Silent Night, Deadly Night (1984): Connecting Depravity with Childhood Trauma

Elizabeth Erwin

The corruption of childhood by adults, both neglectful and deranged, is a predictable staple of American horror films. Throw in a murderous Santa Claus and a whip-wielding nun and the moral depravity gets ratcheted up ten-fold. Such is the case in Charles E. Sellier, Jr.’s Silent Night, Deadly Night. Residing between ridiculously quotable dialogue and an endless array of sexual, albeit creative, violence is a pointed commentary on the connection between depravity and trauma. The film’s message is clear: it isn’t so much the creatures of myth (Santa, The Boogeyman) children ought to fear but the adults who surround them.

You know a horror film has ticked all the right boxes when the PTA petitions to have it banned. Such was the case in 1984 when Silent Night, Deadly Night opened and immediately raised the hackles of media watchdog groups. Despite its opening weekend grossing more than A Nightmare on Elm Street, TriStar Pictures pulled the plug on its media campaign and the film quickly faded from theatres.

■ ■ ■ ■ ■ ■ ■

PROBLEM DETAILS: According to the text on Silent Night, Deadly Night, which company pulled the plug on the film's media campaign?

DATASET EXTRACT:
■ ■ ■ ■ ■ ■ ■

monoclinic HfO2, Co_Hf, charge +1, spin 1, about C1 symmetry by DD-PBE0 on HSE06 geometries (remark: a lower, rearranged state exists; the ground state is unsure) -> total net spin on cobalt atoms 1.20 electrons, total net spin on hafnium atoms -0.01 electrons, total net spin on oxygen atoms 0.81 electrons
diamond cubic Si (space group Fd-3m), interstitial Co, charge +1, spin 1, about Td symmetry by PBEsol on HSE06 geometries -> total net spin on cobalt atoms 1.30 electrons, total net spin on silicon atoms 0.70 electrons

Computed values

formula  symmetry  case  functional  remark  result
MgRuSn4  I4/mcm  (101) surface, ending in half a plane of Mg over Sn  r2SCAN  -  WF 4.0 eV
NdBi<sub>2</sub>O<sub>4</sub>Br  P4/mmm  Mg-for-Nd substitution  HSE06  4f levels left out  trap level E<sub>t</sub> − E<sub>v</sub> (+2/+1) 0.56 eV; trap depth E<sub>c</sub> − E<sub>t</sub> (+2/+1) 1.57 eV; trap level E<sub>t</sub> − E<sub>v</sub> (+1/−1) 0.71 eV; trap depth E<sub>c</sub> − E<sub>t</sub> (+1/−1) 1.42 eV
SrSe<sub>2</sub>O<sub>5</sub> (strontium diselenite)  P-1  (100) surface, terminated by O over O and 2 Se, from the bulk band edges  HSE06  -  valence band maximum below the vacuum level 7.5 eV
Sr<sub>2</sub>P<sub>2</sub>S<sub>6</sub>  P2<sub>1</sub>/c  (100) surface, terminated by S over S and Sr  r2SCAN  -  outward relaxation of surface S atoms relative to the slab center -0.21 angstrom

■ ■ ■ ■ ■ ■ ■

RESPONSE BELOW: TriStar Pictures